Though you should note from the bzip2 man page:
-1 (or --fast) to -9 (or --best) Set the block size to 100 k, 200 k .. 900 k when compressing. Has no effect when decompressing. See MEMORY MANAGEMENT below. The --fast and --best aliases are primarily for GNU gzip compat- ibility. In particular, --fast doesn't make things signifi- cantly faster. And --best merely selects the default behaviour.
Solution 2:
tar -cjf dir.tar.bz2 --options bzip2:compression-level=9 path/to/dir/
Solution 3:
bzip2
block sizes
bzip2
has some block size options. From the manual page bzip2(1)
:
-1 (or --fast) to -9 (or --best)
Set the block size to 100 k, 200 k .. 900 k when compressing.
Has no effect when decompressing. See MEMORY MANAGEMENT below.
The --fast and --best aliases are primarily for GNU gzip
compatibility. In particular, --fast doesn't make things
significantly faster. And --best merely selects the default
behaviour.
As you want faster compression with less regards to compression ratio, using bzip2
, you seem to want the -1
(or --fast
) option.
Setting bzip2
block size when using tar
You can set bzip2
block size when using tar
in a couple of ways.
The UNlX way
My favorite way, the UNlX way, is one where you use every tool independently, and combine them through pipes.

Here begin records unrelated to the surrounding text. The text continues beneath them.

{"formula": "double-layer VPS3", "xc": "ML-r2SCAN+rVV10", "remark": "this method failed a lab check", "separation work [J m-2]": 0.264}
{"formula": "double-layer LiVH2O2", "xc": "ML-r2SCAN+rVV10", "remark": "this method failed a lab check", "separation work [J m-2]": 0.572}
{"formula": "double-layer Ta2PdTe6", "xc": "ML-r2SCAN+rVV10", "remark": "this method failed a lab check", "separation work [J m-2]": 0.352}
{"formula": "double-layer CoP2O4", "xc": "ML-r2SCAN+rVV10", "remark": "this method failed a lab check", "separation work [J m-2]": 0.292}
{"formula": "bilayer LiC2N2H2S2Cl", "xc": "ML-r2SCAN+rVV10", "remark": "this method failed a lab check", "separation work [J m-2]": 0.290}
{"formula": "double-layer ThSe3", "xc": "ML-r2SCAN+rVV10", "remark": "this method failed a lab check", "separation work [J m-2]": 0.277}
{"formula": "bilayer TaTe2F2", "xc": "ML-r2SCAN+rVV10", "remark": "this method failed a lab check", "separation work [J m-2]": 0.303}
{"formula": "double-layer LuOI", "xc": "ML-r2SCAN+rVV10", "remark": "this method failed a lab check", "separation work [J m-2]": 0.265}
{"formula": "double-layer Y2TeBr2", "xc": "ML-r2SCAN+rVV10", "remark": "this method failed a lab check", "separation work [J m-2]": 0.213}
{"formula": "bilayer Cu2WS4", "xc": "ML-r2SCAN+rVV10", "remark": "this method failed a lab check", "separation work [J m-2]": 0.274}
{"formula": "double-layer Hg3AsSe4Br", "xc": "ML-r2SCAN+rVV10", "remark": "this method failed a lab check", "separation work [J m-2]": 0.335}
{"formula": "double-layer MnTe2", "xc": "ML-r2SCAN+rVV10", "remark": "this method failed a lab check", "separation work [J m-2]": 0.384}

$ tar --create [FILE...] | bzip2 -1 > [ARCHIVE].tar.bz2
You can read that as "create .tar with tar
-> bzip it with bzip2
-> write it to [ARCHIVE].tar.bz2
".
Environment variable
It is also possible to set bzip2
options through the environment variable BZIP2
. From the manual page bzip2(1)
:
bzip2 will read arguments from the environment variables BZIP2 and BZIP,
in that order, and will process them before any arguments read from the
command line. This gives a convenient way to supply default arguments.
So to use that with tar
, you could for example do:
$ BZIP2=-1 tar --create --bzip2 --file [ARCHIVE].tar.bz2 [FILE...]
Faster alternatives
bzip2
uses a slow compression algorithm. If you are concerned about speed, you could investigate alternative algorithms, such as those used by gzip
or lzop
. Here is a nice article comparing compression tools: https://aliver.wordpress.com/2010/06/22/huge-unix-file-compresser-shootout-with-tons-of-datagraphs/
Solution 4:
Send the tar
output to stdout
and then pipe it through bzip2
separately:
% tar cvf - _file_ | bzip2 _opts_ > output.tar.bz2